Use the article on the Siemens passport contract to answer these questions.
(a) Which minister revealed the extra payments in a Parliamentary reply?
(b) What was the fee for a passport issued over-the-counter in September 1999?
(c) What did Andrew Bell reply when told that he hadn't answered any of the questions?

[Opening Document extract section]

Siemens given extra £265m on passport contract

By Tony Collins

Changing the culture of the Home Office will be quite a challenge – but not an impossible one.

The immigration minister Damian Green has revealed in a Parliamentary reply that Siemens received at least £265m more than expected on a contract to build and run passport IT systems.

The extra money to Siemens was funded by the fees charged to passport applicants. The Home Office requires that the Identity and Passport Service covers its costs from passport fees – which have more than trebled since the start of the contract.

In September 1999, the fee payable by a member of the public making a postal application for a standard 10-year passport was:

– £21 for a standard passport

– £31 for passports issued over-the-counter.

Today a passport costs:

– £77.50 for a standard passport

– £129.50 for one over-the-counter.

Campaign4Change asked the Home Office for an explanation of the extra payments to Siemens. Its spokesman gave only a general account which answered none of our specific questions.  

When we expressed gratitude to Andrew Bell in the Home Office’s press office for his quick response to our questions and pointed out that he hadn’t answered any of them he replied: “We have nothing to add”.

[Closing Document extract section]
[Opening Dataset extract section]

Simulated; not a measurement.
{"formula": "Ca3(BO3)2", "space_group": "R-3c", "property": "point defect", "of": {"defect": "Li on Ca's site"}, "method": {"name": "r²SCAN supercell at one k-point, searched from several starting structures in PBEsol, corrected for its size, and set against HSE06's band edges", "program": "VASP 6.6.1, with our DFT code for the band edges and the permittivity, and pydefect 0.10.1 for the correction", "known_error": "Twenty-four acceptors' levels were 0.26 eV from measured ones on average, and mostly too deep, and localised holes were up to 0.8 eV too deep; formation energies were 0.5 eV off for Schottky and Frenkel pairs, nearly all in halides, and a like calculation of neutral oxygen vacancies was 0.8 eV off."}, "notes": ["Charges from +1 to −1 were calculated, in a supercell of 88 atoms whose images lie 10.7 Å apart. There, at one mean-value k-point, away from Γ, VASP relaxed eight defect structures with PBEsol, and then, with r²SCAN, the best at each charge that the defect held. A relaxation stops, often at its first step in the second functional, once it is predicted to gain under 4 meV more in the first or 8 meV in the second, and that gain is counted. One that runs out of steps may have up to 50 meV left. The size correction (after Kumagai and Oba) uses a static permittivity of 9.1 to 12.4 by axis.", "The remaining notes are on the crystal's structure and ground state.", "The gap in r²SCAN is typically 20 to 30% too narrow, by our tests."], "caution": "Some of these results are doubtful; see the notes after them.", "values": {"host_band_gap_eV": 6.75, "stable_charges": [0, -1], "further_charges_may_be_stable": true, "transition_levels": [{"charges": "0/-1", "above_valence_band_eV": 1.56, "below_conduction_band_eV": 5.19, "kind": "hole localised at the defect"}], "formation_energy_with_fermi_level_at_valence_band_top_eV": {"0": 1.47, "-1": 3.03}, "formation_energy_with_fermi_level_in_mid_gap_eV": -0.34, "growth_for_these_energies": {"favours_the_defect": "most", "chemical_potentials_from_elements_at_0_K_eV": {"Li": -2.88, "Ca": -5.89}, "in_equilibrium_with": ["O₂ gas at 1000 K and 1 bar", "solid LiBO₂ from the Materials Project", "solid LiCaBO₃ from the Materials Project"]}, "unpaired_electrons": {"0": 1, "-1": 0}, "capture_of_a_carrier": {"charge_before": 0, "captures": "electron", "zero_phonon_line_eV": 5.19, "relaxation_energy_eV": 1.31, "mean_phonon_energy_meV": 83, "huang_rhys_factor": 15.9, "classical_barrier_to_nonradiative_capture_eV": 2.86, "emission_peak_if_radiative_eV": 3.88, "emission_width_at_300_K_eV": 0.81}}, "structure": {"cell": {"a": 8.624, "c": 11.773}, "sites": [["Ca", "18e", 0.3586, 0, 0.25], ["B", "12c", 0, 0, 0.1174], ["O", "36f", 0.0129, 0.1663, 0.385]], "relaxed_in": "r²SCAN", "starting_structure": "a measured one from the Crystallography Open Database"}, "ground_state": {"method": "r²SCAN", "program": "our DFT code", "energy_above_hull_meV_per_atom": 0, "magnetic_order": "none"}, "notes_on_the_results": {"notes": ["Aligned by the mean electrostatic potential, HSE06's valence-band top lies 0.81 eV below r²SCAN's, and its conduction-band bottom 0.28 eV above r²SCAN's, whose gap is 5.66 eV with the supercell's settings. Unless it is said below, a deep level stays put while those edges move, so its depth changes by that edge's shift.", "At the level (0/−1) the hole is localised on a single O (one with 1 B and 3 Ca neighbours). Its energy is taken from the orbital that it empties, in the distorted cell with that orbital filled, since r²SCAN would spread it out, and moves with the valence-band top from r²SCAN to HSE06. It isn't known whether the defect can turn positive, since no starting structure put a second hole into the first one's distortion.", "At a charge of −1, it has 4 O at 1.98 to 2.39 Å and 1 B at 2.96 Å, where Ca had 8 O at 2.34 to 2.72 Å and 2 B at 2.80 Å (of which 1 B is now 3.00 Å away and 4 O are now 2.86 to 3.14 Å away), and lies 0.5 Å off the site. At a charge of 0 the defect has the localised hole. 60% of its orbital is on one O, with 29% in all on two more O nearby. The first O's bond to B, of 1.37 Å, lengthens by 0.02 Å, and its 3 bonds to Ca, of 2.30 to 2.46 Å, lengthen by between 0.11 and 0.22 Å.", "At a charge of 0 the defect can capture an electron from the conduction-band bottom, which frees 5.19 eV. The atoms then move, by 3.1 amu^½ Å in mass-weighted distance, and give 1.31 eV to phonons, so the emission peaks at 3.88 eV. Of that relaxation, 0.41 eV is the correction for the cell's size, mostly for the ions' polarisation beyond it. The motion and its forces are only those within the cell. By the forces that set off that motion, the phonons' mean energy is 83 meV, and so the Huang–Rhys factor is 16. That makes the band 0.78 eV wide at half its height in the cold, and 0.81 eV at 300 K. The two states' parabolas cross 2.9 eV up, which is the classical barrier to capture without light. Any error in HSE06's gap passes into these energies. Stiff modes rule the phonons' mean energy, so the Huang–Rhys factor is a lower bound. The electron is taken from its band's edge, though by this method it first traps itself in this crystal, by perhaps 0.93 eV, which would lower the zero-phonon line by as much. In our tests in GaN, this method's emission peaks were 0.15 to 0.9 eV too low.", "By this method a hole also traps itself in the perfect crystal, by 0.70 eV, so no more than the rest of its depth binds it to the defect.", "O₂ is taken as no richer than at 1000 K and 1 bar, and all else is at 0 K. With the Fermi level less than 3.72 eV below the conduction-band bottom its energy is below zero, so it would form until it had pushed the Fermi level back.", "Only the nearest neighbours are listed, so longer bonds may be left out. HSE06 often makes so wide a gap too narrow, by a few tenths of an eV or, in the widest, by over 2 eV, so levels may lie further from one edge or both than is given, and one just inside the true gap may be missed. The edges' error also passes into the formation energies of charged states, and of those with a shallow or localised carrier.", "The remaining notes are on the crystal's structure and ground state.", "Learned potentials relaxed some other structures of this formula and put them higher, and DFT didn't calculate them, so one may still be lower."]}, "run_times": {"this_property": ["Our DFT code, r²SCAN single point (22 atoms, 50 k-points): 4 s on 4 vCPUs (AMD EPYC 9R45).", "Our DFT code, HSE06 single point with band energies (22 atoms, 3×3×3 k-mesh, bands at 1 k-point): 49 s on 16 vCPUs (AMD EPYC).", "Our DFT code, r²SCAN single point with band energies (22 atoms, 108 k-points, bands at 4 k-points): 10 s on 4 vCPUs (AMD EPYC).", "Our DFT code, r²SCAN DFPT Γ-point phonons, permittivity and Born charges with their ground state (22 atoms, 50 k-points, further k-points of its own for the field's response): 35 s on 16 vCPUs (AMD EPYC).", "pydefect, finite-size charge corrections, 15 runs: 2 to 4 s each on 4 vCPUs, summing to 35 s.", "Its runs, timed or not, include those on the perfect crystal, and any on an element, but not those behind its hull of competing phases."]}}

[Closing Dataset extract section]

Task result ::
(a) Damian Green, the immigration minister
(b) £31
(c) "We have nothing to add"